Hemiboea subacaulis var. jiangxiensis ‘Jiangxi Bells’ is looking great in the garden over the last month. This gem is an amazing new, hardy gesneriad from a joint collection by Scott McMahon (Atlanta Botanic Garden), and Mark Weathington (JCRA). Discovered in Jinggangshan, China, this seems to be a new species to cultivation. The 1′ wide, fuzzy-leaf rosettes, spread via stolons to form a lovely deciduous groundcover. Starting for us in mid-September, the rosettes are each topped with a cluster of tubular pink flowers. Light shade, and slightly moist soil make the best show. Fingers crossed, this should show up in the next Plant Delights catalog. Hardiness is Zone 7b-10.

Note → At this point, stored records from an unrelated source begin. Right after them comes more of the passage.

Simulation summary

At the HSE06 ΔSCF on r²SCAN geometries level, a Zn atom (neighbours O at 1.91, 1.98 and 2.01 Å; H at 1.74 Å; nearest metal Ga at 2.91 Å; 1.74 Å from the defect) at an O vacancy holding two H (charge +2; as one H on metal and a hydroxyl; the missing O was bonded to 2 In, 1 Ga and 1 Zn; nearest metals In at 2.0 Å, Zn at 2.1 Å, Ga at 2.3 Å, In at 2.8 Å and Zn at 3.2 Å) in amorphous InGaZnO4 (remark: not checked against measurements; a learned potential made the glass; without the cell's charged background, about 0.2 eV higher per unit of positive charge) shows a Zn 2p core-level shift (CLS) from the mean Zn binding energy in the pristine film of 0.44 eV.

According to PBEsol, the band of the bend of SiH bonded to three Ge (one mode per cell) on Si0.5Ge0.5(100)-(2×1), with one H on each dimer atom (1.2 nm² cell) (remark: not checked against measurements; one random arrangement of the alloy) has an infrared intensity per cell for polarization perpendicular to the surface of 0.0 km/mol.

At the DD-r²SCAN level, a Se-on-O substitution in α-quartz SiO2 (in its lowest form at each charge) (remark: not checked against measurements) shows a relaxation volume in charge state 0 of 31.6 Å3, a slope of the defect formation energy versus biaxial strain in the (001) plane (tensile positive) for charge state 0 of -135 meV/%, a rate of change of the formation energy with uniaxial-stress tensile strain along [100], q = 0, lowest value over orientations of -93 meV/% and a strain derivative of the defect formation energy for uniaxial stress along [100] (tensile strain positive), charge state 0, maximum over defect orientations of -40 meV/%.

At the harmonic transition-state theory on optB88-vdW//rev-vdW-DF2 level, the surface reaction SiH2Cl2_ads → SiH2Cl_ads + Cl_ads on single-crystal Mo(111) (remark: the same calculation in rev-vdW-DF2 missed its lab check on barriers; it probably has a faster way to split) shows a 200 °C forward rate constant, log10(k/s⁻¹) of 11.9, a 300 °C forward rate constant, log10(k/s⁻¹) of 12.1, a 400 °C forward rate constant, log10(k/s⁻¹) of 12.2, a log10 of the reverse rate constant in s⁻¹ at 300 °C, per site at unit coverages of -5.9 and a log10 of the reactive sticking probability at 300 °C of 0.0.

At the r2SCAN level, an O atom (bonded to 1 Ga and 2 Zn at 1.82 to 1.92 Å) in amorphous Ga-Zn oxide (Ga:Zn = 1:2) (defect-free, quenched sample 2) (remark: such values missed their lab check; a learned potential made the glass; the sign means little, as η is near 1) shows a nuclear quadrupole coupling constant C_Q of ¹⁷O of 5.55 MHz and an electric-field-gradient (EFG) asymmetry η of 0.97.

At the B2GP-PLYP-D3(BJ)//ωB97X-D3(BJ) level, the gas-phase ion-pair formation e⁻ + MoEtCl → MoEt⁺ (rearranged) + Cl⁻ + e⁻ (remark: not checked against measurements) shows a 0 K thermochemical threshold energy of 7.53 eV.

At the r²SCAN+rVV10 level, polar orthorhombic (Pca21) Hf0.5Zr0.5O2 with uncompensated vacancies on 1.56% of the O sites ((001) film at -2% biaxial strain, one quasi-random Hf16Zr16O63 cell) (remark: not checked against measurements) shows a unit-cell parameter a of 5.144 Å, a b-axis length of 4.939 Å and a c of 5.124 Å.

At the scalar-relativistic r²SCAN level, an isolated pair of neutral Nb and Ba atoms (lowest electronic state found, spin-unrestricted) shows a ⟨S²⟩(R = 0.35 Å) of 0.75, a ⟨S²⟩(R = 0.4 Å) of 0.75, a ⟨S²⟩(R = 0.45 Å) of 3.76, a ⟨S²⟩(R = 0.5 Å) of 3.76, a ⟨S²⟩(R = 0.6 Å) of 1.17 and a ⟨S²⟩(R = 0.7 Å) of 3.79.

According to PBEsol, Fe on Ti(0001) in pseudomorphic registry (remark: the same calculation in r2SCAN+rVV10 missed its lab check on wetting; the slab's magnetism may be an artefact; a layer relaxed to another structure in this method; includes a change of the substrate itself) has a layer 1 addition energy per atom, relative to the equilibrium bulk metal (negative: wets) of 0.27 eV, an energy per atom to add ML 2, referenced to strain-free bulk metal of 0.54 eV, an energy per unit area to cover the bare substrate with one monolayer taken from the bulk metal of 0.59 J/m², a binding energy per atom of the first monolayer relative to free atoms (positive = bound) of 5.39 eV and an energy per atom to bury the first monolayer beneath the top substrate layer of -0.27 eV.

At the r²SCAN+rVV10//rev-vdW-DF2 level, WH2(cyclo[CCHCHCHCH])Cp adsorbed on W(110) (remark: the same calculation in rev-vdW-DF2 missed its lab check) shows a formation energy E_f with respect to solid tungsten and gaseous CH4 and H2 of 8.07 eV.

According to a collision-limit estimate on CCSD(T)//PBE0-D3(BJ), the gas-phase reaction GeCl2(NH2Me) → GeCl2 + MeNH2 (remark: not checked against measurements) has an upper-limit estimate of log10(k∞ / s⁻¹) at T = 200 °C of 6.7, an upper-limit estimate of log10(k∞ / s⁻¹) at T = 300 °C of 8.6 and an upper-limit estimate of log10(k∞ / s⁻¹) at T = 400 °C of 10.0.

According to B2GP-PLYP-D3(BJ)//ωB97X-D3(BJ), the gas-phase dissociative ionization e⁻ + Sn(OMe)4 → Sn(OMe)3⁺ + OCH3 + 2 e⁻ (remark: not checked against measurements) has a 0 K thermochemical threshold energy of 10.64 eV.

To most folks, especially car collectors and gearheads, Hemi’s refer to hemispherical combustion engines, but to those of us hortheads, Hemi’s refer to a group of gesneriads (African violet relatives) in the genus Hemiboea. We started growing the fall-flowering hemiboeas in the early 1990s, thanks to Atlanta gardeners, Ozzie Johnson and Don Jacobs, both of which were horticulturally way ahead of their time.
Our hemiboea collections are now up to six species that have survived in or climate, including two new gems that are flowering now. Hemiboea subacaulis var. jiangxiensis came from a joint JC Raulston Arboretum/Atlanta Botanical Garden Chinese expedition.
Hemiboea strigosa is a gem we picked up on a UK nursery trip in 2020 that’s also performed very well here at JLBG. All hemiboeas prefer light shade and average to moist soils. Winter hardiness is still to be determines, although some members of the genus have thrived as far north as Zone 6.